1. To identify individuals believed to be qualified to become Board members, and to recommend to the Board the nominees to stand for election as directors at the Annual Meeting of Stockholders or, if applicable, at a Special Meeting of Stockholders. In the case of a vacancy in the office of a director (including a vacancy created by an increase in the size of the Board), the Committee shall recommend to the Board an individual to fill such vacancy either through appointment by the Board or through election by stockholders. In nominating candidates, the Committee shall take into consideration such factors, as it deems appropriate. These factors may include judgment, skill, diversity, experience with businesses and other organizations of comparable size, the interplay of the candidate's experience with the experience of other Board members, and the extent to which the candidate would be a desirable addition to the Board and any committees of the Board. The Committee may consider candidates proposed by management, but is not required to do so.

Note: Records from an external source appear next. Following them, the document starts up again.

Simulation summary

Task: estimate the HLE16 result for elemental nitrogen (No. 12) (at 2 GPa).
Answer: computed bandgap 7.42 eV
Experimentally, N2 (Pa-3) has an optical gap of 8.5 eV (film, 6 K, VUV absorption).

Task: estimate the HSE06 result for Ca₃CoO (No. 221).
Answer: computed bandgap 0.00 eV

Task: estimate the vdW-DF-C09 result for LaNa3Se3 (R-3).
Answer: computed bandgap 2.67 eV

Task: estimate the HSE06 result for ditungsten nitride (No. 136) (on the lattice of Ti2N).
Answer: computed bandgap 0.00 eV

Task: estimate the LDA result for AlVO₃ (No. 12) (spins parallel).
Answer: computed bandgap 0.00 eV

Task: estimate the HSE06 result for Ba₂Zn₂PAsO (No. 8).
Answer: computed bandgap 1.60 eV

Q: What does TASK give for Sr₂SnH₈ (No. 12) (-2% biaxial strain in the (001) plane)?
A: The computed bandgap is 3.62 eV.

Task: estimate the PBEsol+DMFT result for Cu₂GaFeO₄ (No. 187).
Answer: computed bandgap 1.67 eV
As measured, CuGa0.5Fe0.5O2 (alloy, delafossite, R-3m) has an optical gap of 3.4 eV (film, direct).

Q: What does AM05 give for Nb3Au (Pm-3n) (-1.2% biaxial strain in the (001) plane)?
A: The computed bandgap is 0.00 eV.
In experiments on unstrained Nb3Au (Pm-3n), the band gap is 0 eV (a metal, no gap).

Task: estimate the HSE06 result for MgHg₂ZnTe₄ (No. 25).
Answer: computed bandgap 1.13 eV

Q: What does PBEsol give for ZrNb₆Au (No. 38) (on the lattice of TaNb6Au)?
A: The computed bandgap is 0.00 eV.

Q: What does BEEF-vdW give for CaTiPb₂O₆ (No. 216) (on the lattice of CaZrPb2O6)?
A: The computed bandgap is 1.39 eV.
First-principles data

(HF)2(HCl)(HBr)(H2S) by counterpoise-corrected MP2/CBS with CCSD(T) correction for pairs and strains -> E_b per molecule 17.4 kJ mol⁻¹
First-principles data

compound	symmetry	case	method	remark	top optical phonon [cm⁻¹]	measured
TiSiO4	Cmmm	-	DFT-PBE	without LO-TO splitting	829	-
hcp Li	P6₃/mmc	under uniaxial strain of +1% in the [11-20] direction	PET-MAD-S 1.6 (machine-learned potential)	without LO-TO splitting	301	-
rhombohedral ordered In₀.₅Al₀.₅Sb	R3m	under uniaxial strain of -1% in the [0001] direction	DFT-PBE	without LO-TO splitting	302	-
TiSnS4	Imma	-	DFT-PBE	without LO-TO splitting	342	-
orthorhombic TiPtAl₂	Pmc2₁	-	EAM (force field)	without LO-TO splitting	324	-
rhombohedral Sb	R-3m	+2% uniaxial strain along [11-20], other dimensions held	DFT-PBE	without LO-TO splitting	148	Sb (R-3m): highest zone-centre phonon 150 cm⁻¹ (at room temperature, by Raman spectroscopy, on crystalline antimony of 99.999% purity)
monoclinic ordered Sc₀.₅Al₀.₅N	Cm	fixed InAlN₂ cell	DFT-PBEsol	without LO-TO splitting	647	-
trigonal ZrSi₇C₈	P3m1	-	PET-OMAD-S (machine-learned potential)	without LO-TO splitting	897	-
cubic AlP	F-43m	fixed AlAs cell	DFT-PBE	without LO-TO splitting	368	unstrained AlP (F-43m): zone-centre TO phonon 54.6 meV (300 K)
rhombohedral ordered Sn₀.₁₂₅Ge₀.₁₂₅Si₀.₇₅	R3m	pressure: 1 GPa	DFT-PBE	without LO-TO splitting	470	-
cubic PbTiO₃	-	-	PET-OMat-S (machine-learned potential)	without LO-TO splitting	462	PbTiO3 (tetragonal, P4mm): highest zone-centre phonon 794 cm⁻¹ (single crystal, A1(LO3) mode, Raman)
tetragonal CdO	P4/nmm	-	PBE+D3(BJ)	without LO-TO splitting	445	CdO (rocksalt, Fm-3m): highest zone-centre phonon 262 cm⁻¹ (infrared measurements)
hexagonal PbSiC₂	P6₃mc	-	PET-OMat-S+D3(BJ) (machine-learned potential)	without LO-TO splitting	891	-
KYHf2S6	Amm2	-	MACE-MPA-0 (machine-learned potential)	without LO-TO splitting	406	-
orthorhombic TaVS₅	Amm2	-	SevenNet-0 (machine-learned potential)	without LO-TO splitting	482	-
trigonal Te	P3₁21	under uniaxial strain of +1.5% in the [1-100] direction	DFT-PBEsol	without LO-TO splitting	127	unstrained Te (hexagonal (trigonal) tellurium, P3121): highest zone-centre phonon 141.1 cm⁻¹ (Raman)
hexagonal WS₂	P6₃/mmc	fixed WSe₂ cell	DFT (LDA)	without LO-TO splitting	414	WS2 (P63/mmc): highest zone-centre phonon 438 cm⁻¹ (at 300 K, by infrared reflectance, on a pressed pellet)
trigonal CaGaGeH	P3m1	-	DFT-r2SCAN	without LO-TO splitting	1250	-
tetragonal La₂MnCoSi₂	P-4m2	-	MACE-MPA-0 (machine-learned potential)	without LO-TO splitting	306	-
Be3CdS2Te2	R3m	-	MACE-MPA-0 (machine-learned potential)	without LO-TO splitting	516	-
hexagonal ordered Nb₀.₅Ta₀.₅N	P-6m2	-	MACE-MPA-0 (machine-learned potential)	without LO-TO splitting	629	-
L10 NiFe	P4/mmm	under uniaxial strain of +1.5% in the [001] direction	EAM (force field)	without LO-TO splitting	493	-
zinc blende Sn₀.₅Ge₀.₅	-	-	MS2	without LO-TO splitting	238	-
beta-quartz SiO₂	-	(0001)-plane biaxial strain: -1.6%	PET-MAD-S 1.6 (machine-learned potential)	without LO-TO splitting	1171	unstrained SiO2 (P42/mnm): highest zone-centre phonon 966.2 cm⁻¹ (Raman)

2. To identify Board members qualified to fill vacancies on any committee of the Board, including this Committee, and to recommend that the Board appoint the identified member or members to the respective committee. In nominating a candidate for committee membership, the Committee shall take into consideration the factors set forth in the charter of that committee, if any, as well as any other factors it deems appropriate, including without limitation the consistency of the candidate's experience with the goals of the committee and the interplay of the candidate's experience with the experience of other committee members.

3. To review the evolving needs of the Company and recommend changes in the size of the Board, if appropriate.

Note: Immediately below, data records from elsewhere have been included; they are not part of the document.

DFT (PBEsol) run on antipolar orthorhombic (Pbca) Hf0.5Zr0.5O2 with Si on 6.25% of the cation sites, clamped to the polar phase's (001) plane at +1% biaxial strain, in its own lowest orientation, one quasi-random Hf15Zr15Si2O64 cell (remark: not checked against measurements) finished: relative energy ΔE (vs. monoclinic film) = 88.4 meV per formula unit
DFT results

1. 2H-AlN, +1% isotropic strain within the (101̄0) plane: DFT (PBEsol) volume 10.6 Å³ per atom; vs expt.: unstrained AlN (P63mc): volume 10.43 Å³/atom (diffraction)
2. TaRuN in P4/nmm: DFT (PBE) volume 12.1 Å³ per atom
3. B11 ZrAg in P4/nmm, +2.4% uniaxial strain along [110]: DFT (PBEsol) volume 19.6 Å³ per atom; vs expt.: unstrained ZrAg (P4/nmm): volume 19.85 Å³/atom (diffraction)
4. Hf₂Li in I4/mmm: PET-OMat-S (machine-learned potential) volume 20.7 Å³ per atom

4. To monitor and review corporate governance issues, emerging trends, best practices and recommend to the Board a set of corporate governance guidelines.

5. To consider any other corporate governance issues that arise from time to time and to develop appropriate recommendations for the Board.

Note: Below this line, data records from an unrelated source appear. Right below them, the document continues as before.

When Ge2SiO6 [C2/c] is calculated with HSE06 hybrid DFT, the calculated minimum direct energy gap is 6.12 eV.

When the (001) surface of MgNiSi2 [P21/m] (slab: large) is calculated with BEEF-vdW, on RPBE's structures, the E_ads(H) from BEEF-vdW is -0.51 eV.

We ran r2SCAN+U with 4 eV on Co on Sr2CoSi2O7 [P-421m] (face: (1 0 1), u: Co 4) and found that its O₂ evolution overvoltage is 0.95 V, its Gibbs free energy change for converting adsorbed OH to adsorbed O is 2.18 eV and its Gibbs free energy of OH adsorption is 1.17 eV.

When Li2CdSiTe4 [I-42m] is calculated with r2SCAN+rVV10, the magnetic moment per atom is 0.00 μ_B/atom.

We ran r2SCAN meta-GGA on cubic CdO (cadmium oxide) [No. 225] and found that its bulk modulus B0 is 149 GPa. Experimentally, CdO (Fm-3m) has a bulk modulus of 140 GPa.

We ran r2SCAN, against HSE06's band edges on P-site B in monoclinic Be₂Si₂AsP₃ [No. 5] and found that its acceptor charge transition level referenced to the VBM is 0.77 eV and its distance of the deepest charge transition level from the closer band edge is 0.77 eV.

When α-CsCl [Pm-3m] (no spin) is calculated with r2SCAN meta-GGA, the mass per unit volume is 3.94 g/cm3 and the cohesive energy per atom is 3.23 eV/atom. Experiment gives CsCl (Pm-3m) a density of 4 g/cm³ and a cohesive energy of 154 kcal/mol (298 K).

We ran r2SCAN meta-GGA on triclinic Zr₃SnO₈ [No. 1] and found that its ε(0) is 19.4.

We ran r2SCAN meta-GGA on a neutral S vacancy defect in tetragonal HgBeS₂ [No. 122] and found that its change in total cell magnetization due to one vacancy is 0.00 Bohr magnetons.

When cubic Li₂MgSi [No. 215] is calculated with HSE06 hybrid DFT, the calculated band gap is 0.51 eV.

When monoclinic Ag₂HgGeSeS₃(0 1 0) surface [No. 8] is calculated with RPBE (remark: relaxed again to a volume 11% larger than its try's), the DFT (RPBE) adsorption energy for H* is 0.44 eV.

We ran r2SCAN meta-GGA on orthorhombic CuCd₆ [No. 63] and found that its surface energy of the most stable facet and termination is 0.52 J/m^2 and its WF of the most easily formed facet in its most stable termination is 3.95 eV.

When cubic CoZn₄ [No. 198] is calculated with r2SCAN+rVV10, the mass per unit volume is 8.25 g/cm3, the formation energy with respect to competing phases is 71 meV atom⁻¹, the cohesive energy per atom is 2.34 eV/atom and the N(EF) is 0.46 per eV per atom.

We ran r2SCAN+rVV10 on orthorhombic Ba₂SiS₄ (barium thiosilicate) [No. 62] and found that its E_form is -1.92 eV/atom.

When Tl2PbZrSe4 [C2/c] is calculated with r2SCAN+rVV10, the E_form is -0.96 eV/atom.

We ran r2SCAN meta-GGA on orthorhombic ordered Hf₂.₅Zr₂.₅Ga₃(1 0 0) surface [No. 38] and found that its r2SCAN-calculated energy of nondissociative adsorption of H₂ is -0.35 eV.

When tetragonal SrMg₂Ag₄ [No. 139] is calculated with r2SCAN+rVV10, the calculated band gap is 0.00 eV.

We ran r2SCAN+rVV10 on rosiaite-type calcium metaantimonate and found that its magnetic moment per atom is 0.00 μ_B/atom.

We ran r2SCANh on tetragonal TiBe₈Sn₇As₁₆ [No. 82] and found that its magnetic moment per atom is 0.00 μ_B/atom.

When rhombohedral Zr₃Ru₄In [No. 166] is calculated with r2SCAN meta-GGA, the E_form is -0.63 eV/atom.

We ran r2SCAN+U+rVV10 on rhombohedral PbNi(BO₃)₂ [No. 148] and found that its average volume per atom is 9.9 Å^3/atom.

When orthorhombic Y₄PtSe₃ [No. 63] is calculated with optB86b-vdW, the magnetic moment per atom is 0.00 μ_B/atom.

We ran HSE06 hybrid DFT on orthorhombic Cd₃BeS₄ [No. 31] and found that its calculated band gap is 2.79 eV.

When monoclinic WRu₃Si₂ [No. 11] is calculated with r2SCAN meta-GGA, the average volume per atom is 13.6 Å^3/atom.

6. To evaluate the procedures and process by which each committee of the Board undertakes to self-evaluate such committee's performance and effectiveness and report such evaluation to the Board.

7. To provide to the Board an annual performance evaluation of the Committee, which evaluation shall compare the performance of the Committee with the requirements of this charter. The performance evaluation shall also recommend to the Board any improvements to the Committee's charter deemed necessary or desirable by the Committee. The performance evaluation by the Committee shall be conducted in such manner, as the Committee deems appropriate. The report to the Board may take the form of an oral report by the chairperson of the Committee or any other member of the Committee designated by the Committee to make this report.

8. To perform any other duties or responsibilities expressly delegated to the Committee by the Board from time to time relating to the nomination of Board and committee members.


The Committee shall have the resources and authority appropriate to discharge its duties and responsibilities, including the authority to select, retain, terminate, and approve any necessary and appropriate fees and other retention terms of special counsel or other experts or consultants, as it deems appropriate, without seeking approval of the Board or management. With respect to consultants or search firms used to identify director candidates, this authority shall be vested solely in the Committee.


The Committee shall meet at such time or times each year as the Committee may deem appropriate, or as the Board of Directors shall direct from time to time.


The Committee shall report to the full Board of Directors at least once a year, and more often if so directed by the Board, as to the performance of the Committee's duties hereunder. Such reports shall cover such subjects, and shall be in such detail, as the Board of Directors may request from time to time.


This Charter may be amended, supplemented or repealed by the Board of Directors at any time.